So, who is giving you investment advice? Does it really matter? I hope so! They are handling your life savings! So why does it matter so much and how do I choose? Well there are two models that regulate most individuals who help with investments. One model is that of an Investment Advisor which is held to a Fiduciary standard and the other is a Broker which is held to a Suitability standard. So, here’s your choice…
Investment Advisor (Fiduciary) vs Broker (Suitability)
I know, you are saying, “That means nothing to me!” Let’s take a look at the two models in more detail…
The Investment Advisers Act of 1940 defines a “Registered Investment Advisor” as:
“a person or firm that, for compensation, is engaged in the act of providing advice, making recommendations, issuing reports or furnishing analyses on securities, either directly or through publications.”
Advisors provide advice and recommendations, and are paid a fee (that is not at all associated with the investments chosen).
The U.S. Securities and Exchange Commission (SEC) holds investment advisors to a fiduciary standard that requires them to act in the best interest of the client, more specifically stating that they must put their clients’ interests above their own.
The Securities Exchange Act of 1934 defines “Broker” as:
“any person engaged in the business of effecting transactions in securities for the account of others.”
Brokers are paid via commissions tied to investments in the funds they select for their client’s retirement plans.

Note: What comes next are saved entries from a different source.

DFT results

Sr2Sc2Bi2S (strontium scandium bismuth sulfide) (space group I4/mmm)
functional: r2SCAN+rVV10
mean Bader basin volume (Sr): 22.3 Å³
mean Bader basin volume (Sc): 13.1 Å³
mean Bader basin volume (Bi): 54.2 Å³
mean Bader basin volume (S): 25.3 Å³

CrV3O8 (chromium vanadium oxide) (space group Cm)
functional: r2SCAN+U
mean Bader basin volume (Cr): 7.5 Å³
mean Bader basin volume (V): 7.0 Å³
mean Bader basin volume (O): 13.2 Å³

Cs3Cr2O8H (space group C2/m)
functional: r2SCAN
mean Bader basin volume (Cs): 34.6 Å³
mean Bader basin volume (Cr): 7.3 Å³
mean Bader basin volume (O): 18.1 Å³
mean Bader basin volume (H): 1.2 Å³

SnCl4·2H2O (space group Pbcn)
functional: r2SCAN+rVV10
mean Bader basin volume (Sn): 11.7 Å³
mean Bader basin volume (O): 17.5 Å³
mean Bader basin volume (H): 2.0 Å³
mean Bader basin volume (Cl): 31.1 Å³

intermetallic Pd3Pt4In (space group C2/m)
functional: r2SCAN
mean Bader basin volume (Pd): 14.5 Å³
mean Bader basin volume (Pt): 17.1 Å³
mean Bader basin volume (In): 13.0 Å³

KAg2PuCl6 (potassium silver plutonium chloride) (space group R-3)
functional: r2SCAN+U
mean Bader basin volume (K): 21.2 Å³
mean Bader basin volume (Ag): 20.4 Å³
mean Bader basin volume (Pu): 20.6 Å³
mean Bader basin volume (Cl): 32.8 Å³

Y2(SO4)3 (space group Pbcn)
functional: r2SCAN
mean Bader basin volume (Y): 12.7 Å³
mean Bader basin volume (S): 3.4 Å³
mean Bader basin volume (O): 17.8 Å³

C20H12N4S2Se2 (space group P2_1/c)
functional: r2SCAN+rVV10
mean Bader basin volume (C): 9.4 Å³
mean Bader basin volume (H): 6.4 Å³
mean Bader basin volume (N): 16.1 Å³
mean Bader basin volume (Se): 27.5 Å³
mean Bader basin volume (S): 25.8 Å³

WMnP (tungsten manganese phosphide) (space group P2_1/m)
functional: r2SCAN
mean Bader basin volume (W): 14.0 Å³
mean Bader basin volume (Mn): 9.6 Å³
mean Bader basin volume (P): 14.1 Å³

Ag3Bi4S8 (silver bismuth sulfide) (space group C2/m)
functional: r2SCAN
mean Bader basin volume (Ag): 18.9 Å³
mean Bader basin volume (Bi): 21.2 Å³
mean Bader basin volume (S): 26.0 Å³

intermetallic CaNiRu (space group Imma)
functional: r2SCAN
mean Bader basin volume (Ca): 12.5 Å³
mean Bader basin volume (Ni): 16.3 Å³
mean Bader basin volume (Ru): 20.8 Å³

UMn2Ge2 (uranium manganese germanide) (space group I4/mmm)
functional: r2SCAN
mean Bader basin volume (U): 22.2 Å³
mean Bader basin volume (Mn): 13.7 Å³
mean Bader basin volume (Ge): 20.8 Å³

NdSm4N5 (neodymium samarium nitride) (space group I4)
functional: r2SCAN
mean Bader basin volume (Nd): 17.3 Å³
mean Bader basin volume (Sm): 16.4 Å³
mean Bader basin volume (N): 16.1 Å³

RuOBrCl (space group Imm2)
functional: r2SCAN+rVV10
mean Bader basin volume (Ru): 12.5 Å³
mean Bader basin volume (O): 12.5 Å³
mean Bader basin volume (Br): 27.9 Å³
mean Bader basin volume (Cl): 24.6 Å³

TbVO4 (terbium vanadium oxide) (space group I4_1/amd)
functional: r2SCAN
mean Bader basin volume (Tb): 13.3 Å³
mean Bader basin volume (V): 7.4 Å³
mean Bader basin volume (O): 15.0 Å³

C10H12S3 (space group C2/m)
functional: r2SCAN+rVV10
mean Bader basin volume (C): 9.3 Å³
mean Bader basin volume (H): 6.7 Å³
mean Bader basin volume (S): 25.3 Å³

BiCoRhO6 (space group P312)
functional: r2SCAN+U
mean Bader basin volume (Bi): 15.2 Å³
mean Bader basin volume (Co): 6.9 Å³
mean Bader basin volume (Rh): 10.2 Å³
mean Bader basin volume (O): 11.5 Å³

InSbO4 (space group I4_1md)
functional: r2SCAN
mean Bader basin volume (In): 11.4 Å³
mean Bader basin volume (Sb): 9.3 Å³
mean Bader basin volume (O): 13.2 Å³

CsMnAs (cesium manganese arsenide) (space group P4/nmm)
functional: r2SCAN+rVV10
mean Bader basin volume (Cs): 36.7 Å³
mean Bader basin volume (Mn): 14.8 Å³
mean Bader basin volume (As): 33.1 Å³

intermetallic Y2PtAg (space group Pmc2_1)
functional: r2SCAN
mean Bader basin volume (Y): 16.4 Å³
mean Bader basin volume (Pt): 32.0 Å³
mean Bader basin volume (Ag): 27.9 Å³

CsPmSnS3 (cesium promethium tin sulfide) (space group P2_1/m)
functional: r2SCAN+rVV10
mean Bader basin volume (Cs): 38.4 Å³
mean Bader basin volume (Pm): 18.5 Å³
mean Bader basin volume (Sn): 24.3 Å³
mean Bader basin volume (S): 35.0 Å³

ferroelectric LiNbO3 (space group R3c)
functional: r2SCAN
mean Bader basin volume (Li): 3.0 Å³
mean Bader basin volume (Nb): 9.1 Å³
mean Bader basin volume (O): 13.6 Å³

C18H8B2N4S4 (space group P-1)
functional: r2SCAN+rVV10
mean Bader basin volume (C): 10.0 Å³
mean Bader basin volume (H): 6.4 Å³
mean Bader basin volume (B): 7.3 Å³
mean Bader basin volume (N): 21.6 Å³
mean Bader basin volume (S): 28.2 Å³

Co3Al2Si3 (cobalt aluminum silicide) (space group P-1)
functional: r2SCAN
mean Bader basin volume (Co): 14.9 Å³
mean Bader basin volume (Al): 5.7 Å³
mean Bader basin volume (Si): 13.4 Å³

Sc3IrGa3Si2 (space group P-62m)
functional: r2SCAN
mean Bader basin volume (Sc): 11.3 Å³
mean Bader basin volume (Ir): 24.1 Å³
mean Bader basin volume (Ga): 15.5 Å³
mean Bader basin volume (Si): 23.7 Å³

intermetallic LaY2Ag (space group P4/mmm)
functional: r2SCAN
mean Bader basin volume (La): 37.2 Å³
mean Bader basin volume (Y): 23.4 Å³
mean Bader basin volume (Ag): 33.5 Å³

intermetallic BaSrMgRh (space group R3m)
functional: r2SCAN+rVV10
mean Bader basin volume (Ba): 44.2 Å³
mean Bader basin volume (Sr): 37.4 Å³
mean Bader basin volume (Mg): 13.3 Å³
mean Bader basin volume (Rh): 50.3 Å³

Zn4TeSe3 (space group R3m)
functional: r2SCAN+rVV10
mean Bader basin volume (Zn): 15.1 Å³
mean Bader basin volume (Te): 36.4 Å³
mean Bader basin volume (Se): 31.2 Å³

intermetallic Ca2Pt (space group Fm-3m)
functional: r2SCAN
mean Bader basin volume (Ca): 16.4 Å³
mean Bader basin volume (Pt): 50.6 Å³

C19H16O (space group Cc)
functional: r2SCAN+rVV10
mean Bader basin volume (C): 10.7 Å³
mean Bader basin volume (H): 6.5 Å³
mean Bader basin volume (O): 19.2 Å³

W4Cr2Al3C3 (tungsten chromium aluminum carbide) (space group C2/c)
functional: r2SCAN
mean Bader basin volume (W): 17.0 Å³
mean Bader basin volume (Cr): 11.0 Å³
mean Bader basin volume (Al): 11.8 Å³
mean Bader basin volume (C): 9.3 Å³

La6P2Te3S (space group C2/m)
functional: r2SCAN+rVV10
mean Bader basin volume (La): 23.6 Å³
mean Bader basin volume (P): 32.6 Å³
mean Bader basin volume (Te): 41.6 Å³
mean Bader basin volume (S): 29.6 Å³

The Financial Industry Regulatory Authority (FINRA) holds brokers to a Suitability standard which states that a Broker needs to believe that recommendations given are consistent with the interests of the client’s financial needs and circumstances at the time. The rule does not set standards around conflicts of interest or a need to place clients’ interests before one’s own — as a result, many believe the suitability rule leaves room for conflicts to arise between a Broker and client. One of the biggest conflicts concerns commissions paid to the broker.